OrbTop

EcoBici CDMX Trip Data Scraper

TRAVEL

EcoBici CDMX Trip Data Scraper

Extract historical trip records and live station data from EcoBici — Mexico City's Lyft-operated public bike-share network with 480+ stations and over 10 million trips per year.

What this actor does

  • Downloads and stream-parses historical monthly trip CSVs going back to 2010 (97 MB+ per monthly file)
  • Fetches live GBFS station data — station names, coordinates, dock capacity, and real-time service status
  • Enriches trip records with origin and destination station details (lat/lng, capacity, operational status)
  • Respects memory constraints via streaming CSV parsing — files are never buffered in full

Input

Field Type Default Description
mode string both What to fetch: trips (historical CSVs), stations (live GBFS), or both
yearFrom integer current year Earliest year to include in historical trip data
yearTo integer current year Latest year to include in historical trip data
maxItems integer unlimited Cap on total output records

Output

Each record contains:

Field Description
trip_id Row-level identifier (YYYY-MM-<index>)
bike_id Bike identifier from the source CSV
user_gender Rider gender (M/F)
user_age Rider age in years
origin_station_id Numeric station ID (origin)
destination_station_id Numeric station ID (destination)
origin_station_name Station name from GBFS
destination_station_name Station name from GBFS
origin_lat / origin_lng Station coordinates
destination_lat / destination_lng Station coordinates
depart_at Departure datetime (ISO 8601)
arrive_at Arrival datetime (ISO 8601)
duration_seconds Trip duration in seconds
trip_type docked (standard docked bike)
month Source month (YYYY-MM)
year Source year
source_csv_url URL of the CSV file
station_capacity Total dock slots at origin station
station_status IN_SERVICE or NOT_IN_SERVICE
source_url EcoBici open data page URL
scraped_at ISO 8601 scrape timestamp

Use cases

  • Urban mobility research and transportation policy analysis
  • Last-mile connectivity studies (Roma, Condesa, Polanco, Centro Historico)
  • Station-level demand forecasting and rebalancing optimization
  • Academic research on bike-share systems in Latin America
  • Housing density and real estate proximity signals

Notes

  • Monthly CSV files for recent years are approximately 97 MB each.

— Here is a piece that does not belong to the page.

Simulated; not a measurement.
{"formula": "Y2Rh2Sn", "space_group": "C2/c", "property": "relaxed structure and formation energy", "method": {"name": "r²SCAN", "program": "dft", "known_error": "On alloys and other crystals with few anions or none in our tests, it missed measured formation enthalpies by 0.05 eV per atom and volumes by 1.5% on average. Its competing phases and elements may have used any of our builds. Put on one zero, their energies agreed within 0.13 meV per atom in nine of ten, but about one magnetic run in fifty ended in another state."}, "notes": ["A learned potential took the relaxation's first steps, and DFT finished it. No distortion of lower symmetry was looked for, except any that an order of spins or orbitals brings, so the crystal may be unstable against one.", "The values with spin–orbit coupling rest on a further run, with no atom moved. All the others leave it out.", "The hull is built from a list of measured and predicted phases of these elements, in the same method. Most of those were relaxed by a learned potential and then loosely by DFT, which in a few left the potential's cell as it was.", "In our tests the cohesive energies of 22 transition metals missed by 0.4 eV per atom on average, and a compound carries its elements' errors in proportion.", "The states at the Fermi level are averaged over about 0.1 eV.", "The formation energy is relative to hcp Y (ferromagnetic in r²SCAN, unlike the real metal; the moments lower that metal by about 40 meV per Y atom), fcc Rh and grey Sn.", "Our list of phases has no other structure of this formula, so none was compared.", "r²SCAN puts grey tin, the reference for Sn, about 0.1 eV per atom too far below white tin, the metal (against the real difference in Mehl et al., arXiv:2010.07168). So a metal's formation energy can be about 0.1 eV too high for each Sn atom, as our fit to measured intermetallics also finds, with a wide scatter. That changes its energy above the hull only where elemental Sn is a competing phase."], "structure": {"cell": {"a": 10.088, "b": 5.47, "c": 7.995, "beta": 105.08}, "sites": [["Y", "8f", 0.1479, 0.1592, 0.1489], ["Rh", "8f", 0.1366, 0.3598, 0.502], ["Sn", "4e", 0, 0.6628, 0.25]], "relaxed_in": "r²SCAN", "before_relaxation": {"source": "a calculated one from the Alexandria database", "space_group": "C2/c", "cell": {"a": 10.119, "b": 5.514, "c": 8.036, "beta": 105.11}, "sites": [["Y", "8f", 0.1479, 0.1578, 0.1491], ["Rh", "8f", 0.1366, 0.3607, 0.5014], ["Sn", "4e", 0, 0.6652, 0.25]]}}, "values": {"formation_energy_eV_per_atom": -0.909, "energy_above_hull_meV_per_atom": 11, "cohesive_energy_eV_per_atom": 5.39, "band_gap_eV": 0.0, "states_at_fermi_level_per_eV_per_atom": 0.7, "unenhanced_sommerfeld_coefficient_mJ_per_K2_per_mol_of_atoms": 1.65, "density_g_per_cm3": 7.83, "volume_Å3_per_atom": 21.3, "magnetic_order": "none", "formation_energy_with_spin_orbit_eV_per_atom": -0.907, "band_gap_with_spin_orbit_eV": 0.0, "states_at_fermi_level_with_spin_orbit_per_eV_per_atom": 0.7, "dimensions_of_bonding": 3, "is_polar": false, "nearest_neighbours_Å": {"Rh–Rh": 2.59, "Rh–Sn": 2.69, "Y–Rh": 2.87}, "neighbours": {"Y": "6 Rh at 2.87 to 3.20 Å, 4 Sn (2 at 3.30, 1 at 3.33 and 1 at 3.43 Å) and 5 Y at 3.55 to 3.75 Å", "Rh": "2 Rh at 2.59 and 3.15 Å, 2 Sn at 2.69 and 2.70 Å and 6 Y at 2.87 to 3.20 Å", "Sn": "4 Rh (2 at 2.69 and 2 at 2.70 Å) and 8 Y (4 at 3.30, 2 at 3.33 and 2 at 3.43 Å)"}, "lowest_mixture_of_other_formulas": [{"formula": "YRhSn", "space_group": "P-62m", "share_of_atoms": 0.6, "formation_energy_eV_per_atom": -0.951, "structure_is_from": "the Materials Project"}, {"formula": "YRh", "space_group": "Pm-3m", "share_of_atoms": 0.4, "formation_energy_eV_per_atom": -0.874, "structure_is_from": "the Materials Project"}], "energy_above_that_mixture_meV_per_atom": 11}, "notes_on_the_results": {"notes": ["The relaxed crystal is itself among the listed phases, one from Alexandria.", "No lower state came from starting with parallel or opposed spins."]}, "run_times": {"relaxation_and_ground_state": ["The learned potential PET-MAD, first guess at the structure, which DFT may not use (10 atoms): 40 s on 4 vCPUs (AMD EPYC).", "r²SCAN single point, 2 runs (10 atoms): 13 s (192 k-points, light settings) and 15 s (48 k-points, spin-polarised) on 4 vCPUs (AMD EPYC).", "r²SCAN single point, 9 runs: from 10 s (10 atoms, 192 k-points, spin-polarised, light settings) to 31 s (20 atoms, 96 k-points, spin-polarised, light settings) on 16 vCPUs (AMD EPYC), summing to 2.3 min.", "r²SCAN relaxation (10 atoms, 192 k-points, 6 steps): 16 s on 16 vCPUs (AMD EPYC).", "r²SCAN single point with band energies (10 atoms, 200 k-points, bands at 297 k-points): 17 s on 16 vCPUs (AMD EPYC).", "r²SCAN single point with density of states (10 atoms, 98 k-points, 784-point k-mesh for the density of states): 15 s on 16 vCPUs (AMD EPYC).", "r²SCAN+SOC single point with density of states (10 atoms, 98 k-points, 784-point k-mesh for the density of states): 37 s on 16 vCPUs (AMD EPYC).", "Together these used 63 vCPU-minutes."]}}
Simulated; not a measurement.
{"formula": "CuGaI4", "space_group": "I-4", "property": "Pockels effect", "method": {"name": "r²SCAN perturbation theory for χ⁽²⁾, the Raman tensors and the Born charges, and r²SCAN+rVV10 finite displacements for the vibrations at Γ, in a clamped cell at 0 K and at low optical frequency", "program": "The DFT code, with our own scripts for combining those by Veithen, Gonze and Ghosez's formula", "known_error": "In our tests on ten bulk crystals with gaps over 1.5 eV in r²SCAN, a main entry was typically 16% from the measured one and 0.6 to 1.3 times it, but three or four times off against films of AlN and GaN, and other entries were rougher."}, "notes": ["r is in Voigt's notation, with x, y and z along a, b and c. Symmetry gives the entries that aren't listed, and all change sign in the inverted crystal.", "Each largest value is over all polarisations of the light and directions of the field. The field's sense, which isn't given, is the one that makes r positive, and its parts' signs follow that.", "A field E changes the refractive index n by −n³rE/2.", "Copper's filled 3d levels lie too high in r²SCAN, which often makes the gap far too narrow, so the electrons' response may be several times too large.", "The values leave out spin–orbit coupling.", "The remaining notes are on the crystal's structure and ground state.", "r²SCAN+rVV10 puts Cu's and Ag's filled d levels too high, so such a compound's gap is typically 1 to 2 eV too narrow, and can close.", "With spin–orbit coupling a gap in r²SCAN+rVV10 is usually too narrow, so it needn't be nearer the real one than the gap without."], "values": {"largest_r_pm_per_V": 6.65, "largest_n3r_pm_per_V": 72.0, "largest_n3r_over_the_permittivity_along_the_field_pm_per_V": 12.0, "of_the_largest_r": {"light_polarised": "at θ = 52° from z and φ = −33° from x", "field": "at θ = 62° from z and φ = −40° from x", "electrons_part_pm_per_V": 4.52, "ions_part_pm_per_V": 2.13, "clamped_permittivity_along_the_field": 6.07, "vibrations_that_give_most": [{"frequency_cm-1": 69, "part_pm_per_V": 0.72, "kinetic_energy": "63% on I, 18% on Ga and 18% on Cu"}, {"frequency_cm-1": 45, "part_pm_per_V": 0.65, "kinetic_energy": "90% on I"}, {"frequency_cm-1": 142, "part_pm_per_V": 0.62, "kinetic_energy": "62% on Cu and 37% on I"}]}, "r_pm_per_V": {"r41": 5.75, "r63": 4.69, "r13": -2.15, "r51": -1.74}, "electrons_parts_pm_per_V": {"r41": 3.29, "r63": 3.61, "r13": -2.5, "r51": -2.28}, "ions_parts_pm_per_V": {"r41": 2.46, "r63": 1.08, "r13": 0.35, "r51": 0.54}, "refractive_indices_for_light_polarised": {"across c": 2.17, "along c": 2.275}}, "structure": {"cell": {"a": 6.07, "c": 11.472}, "sites": [["Cu", "2a", 0, 0, 0], ["Ga", "2c", 0, 0.5, 0.25], ["I", "8g", 0.2439, 0.2492, 0.3772]], "relaxed_in": "r²SCAN+rVV10", "starting_structure": "a measured one from the Crystallography Open Database"}, "ground_state": {"method": "r²SCAN+rVV10", "program": "dft", "energy_above_hull_meV_per_atom": 0, "magnetic_order": "none"}, "notes_on_the_results": {"notes": ["The electrons' response keeps r²SCAN's own gap, which is about 1.9 eV on its k-mesh, though a mesh can miss the band edges. The cell is clamped, as above its acoustic resonances, so the part that a piezoelectric strain adds is left out.", "The product n³r is largest for about the same light and field as r.", "The ratio of n³r to the clamped permittivity along the field is largest for about the same light and field as n³r. That permittivity is 5.94."]}, "run_times": {"this_property": ["r²SCAN DFPT Raman tensors and χ⁽²⁾ with their ground state (6 atoms, 4×4×4 k-mesh, 6×6×6 k-mesh for the density and further k-points of its own for the field's response): 86 s on 16 vCPUs (AMD EPYC).", "r²SCAN+rVV10 finite-difference Γ-point phonons with their ground state (6 atoms, 75 k-points): 32 s on 16 vCPUs (AMD EPYC).", "r²SCAN DFPT permittivity and Born charges with their ground state (6 atoms, 75 k-points, further k-points of its own for the field's response): 23 s on 16 vCPUs (AMD EPYC).", "Together these used 38 vCPU-minutes."]}}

Runs that request multiple years will take proportionally longer.
  • Station enrichment relies on the live GBFS feed at the time of each run. Decommissioned stations may not appear in the GBFS but will still appear in historical CSVs.
  • The actor uses streaming CSV parsing with no in-memory buffering — memory usage stays well below 1 GB even for large historical downloads.